Why Customer Experience Shouldn’t Report to Marketing

Posted Sunday, May 13, 2012 in Customer Experience by Patricia Seybold

How Much Clout Do You Have? As a customer experience leader, you may have a well-designed customer experience and/or customer advocacy program. You may have support from your CEO. But do you really have the budgetary and political clout to actually design and carry out initiatives that will improve the Quality of Customer Experience your firm delivers?

Do you have purview to prioritize and to fund initiatives across interaction touchpoints, distribution channels, internal organizational silos, including IT infrastructure projects? Or do you simply gather Voice of the Customer (VOC) insights and oversee customer surveys and then report the results back to anyone who will listen?

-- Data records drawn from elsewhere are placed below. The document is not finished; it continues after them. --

Simulation summary

- Cu2Mn (P-3m1), (0001) face, 6.2 Å slab: DFT (LDA) (remark: doubtful) mean nearest-neighbour (NN) spacing 2.430 Å, film thickness t from the outermost nuclear positions 4.132 Å, smallest interatomic separation 2.430 Å
- M'-yttrium orthotantalate: DFT-PBEsol computed direct band gap 4.428 eV [experiment: YTaO4 (C2/c): optical gap = 5.0 eV (single crystal, absorption edge from Tauc plots of polarized transmittance)]
- BiSb3Te6 (Pm): PBE+D3(BJ) volume 32.1 Å³/atom
- ZnMn (Pm-3m), (110) face, 10.4 Å slab: DFT-PBEsol magnetization M 1.57 μ_B/atom
- ordered Hf0.5Zr0.5Al3 (Cmcm): SCAN (remark: doubtful: it includes the strain energy of another functional's geometry) E_f -0.47 eV atom⁻¹
- Ag2GeS3 (Cmc21): DFT-PBEsol unit cell dimension a 11.67 Å, b-axis lattice constant 6.896 Å, c-axis lattice parameter 6.428 Å, ρ 4.939 g cm⁻³, mean nearest-neighbour (NN) spacing 2.303 Å, smallest interatomic separation 2.188 Å [experiment: a = 11.791, b = 7.079, c = 6.344 Å (diffraction, on the paper's own axes), density = 4.82 g/cm³ (orthorhombic, experimental)]
- ordered Sn0.5Ge0.5, (100) thin film, around 11 angstroms thick, outermost tin swapped out for lead: DFT-PBE density of electronic states g(E) within roughly 0.2 eV on either side of the Fermi level 0.388 states/eV per atom
- Al3Ni2Ti (P-3m1), (10-10) face, 4.8 Å slab: DFT-PBE E_surf 1.43 J m⁻²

We ran r2SCAN on SrCaLa2 [R3m] and found that its net magnetization is 0.06 μ_B/atom.

We ran r2SCAN on Fe3AlGe [R-3m] and found that its net magnetization is 0.00 μ_B/atom.

When La2RuN3 [Immm] is calculated with r2SCAN, the net magnetization is 0.00 μ_B/atom.

We ran r2SCAN on La2CuSi3 [Imm2] and found that its net magnetization is 0.06 μ_B/atom.

When FeNi2P [Pnma] is calculated with r2SCAN, the net magnetization is 0.78 μ_B/atom.

When LaMnCuSi2 [I-4m2] is calculated with r2SCAN, the net magnetization is 0.78 μ_B/atom.

When MnRuPdSn [I-4m2] is calculated with r2SCAN, the net magnetization is 0.00 μ_B/atom.

We ran r²SCAN+rVV10 on RbCuMnTe2 [I-4m2] and found that its net magnetization is 0.00 μ_B/atom.

When CoTe [P4/nmm] is calculated with r²SCAN+rVV10, the net magnetization is 0.00 μ_B/atom.

We ran r²SCAN+U on gamma-sodium ferrite and found that its net magnetization is 0.00 μ_B/atom. Measurements on NaFeO2 (R-3m) find a saturation moment per atom of 1.25 μB (in a saturating field, pulsed-field magnetization to 25 T).

We ran r2SCAN on Ce3Pu2TaN6 [C2/m] and found that its net magnetization is 0.02 μ_B/atom.

When V(C4O4)(OH)·3H2O [P-1] is calculated with r²SCAN+U+rVV10, the net magnetization is 0.10 μ_B/atom.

Most customer experience executives reside in their company’s marketing organizations. They are supposed to worry about the end-to-end experience customers have when interacting with your brand. If you are really good, and well-respected, you may help drive priorities for some of the business process, policy, and/or IT improvements the company needs to make. But most of the CX leaders I’ve spoken with admit to feeling powerless, discouraged, and underwhelmed by the actual changes anyone in the company is really willing to make. “If only we could take action faster,” they lament. “It takes forever to convince people to make the changes they know we need to make.”

Marketing has no Clout!

I hate to say it, but in most companies and industries, marketing has no clout. Marketing has a budget that it uses to maintain the Web site, do customer research, generate leads, and build brand awareness. Marketing measures its success based on leads generated, conversion rates, and the strength of the brand. The customer experience group housed within marketing measures its success based on customer loyalty scores and customer survey results, as well as how well the company ranks in various channel-specific customer experience audits.

Operations Does Have Clout!
Who does have clout (and budget) in most organizations? The actual product line P&Ls, of course. They’re each responsible for generating their own revenues and profits. The sales executives within those P&Ls typically have the most clout as the premier revenue generators. Or the people who conceive of, design, develop, and deliver the firm’s products and services may have the most clout. But, besides P&L leaders, who gets to spend money and carry out major initiatives for the company as a whole?

There’s usually a company-wide, or at least region-wide, Operations group, typically headed by a Chief Operating Officer. Recently, we’ve also noticed an increase in the number of “Strategic Planning and Operations” groups within large organizations. These SP&O groups are chartered with executing on strategic intent. These Operations groups are typically led by executives with vision, clout, and budgets that are large enough to tackle company-wide initiatives and/or to sponsor pilot projects within P&Ls that may spread to other groups.

CX Execs Should Migrate to Operations
If you’re a customer experience leader who feels powerless to do anything other than report the news and to try to herd your execs in a more customer-friendly direction, look for a better place to hang your hat. Check out your Operations group. See if that might be a better fit.

CX Execs Should Gain Control of OpEx Spending
What’s the best way to get clout? Control the budget. Don’t ask for more money. You won’t get it. But DO ask to have the ability to PRIORITIZE up to 10% of your company’s operational expenditures across product lines, touchpoints, and functional areas. Each P&L might submit items for your consideration, or you could use the funds to sponsor customer-impacting infrastructure improvements that won’t get done any other way.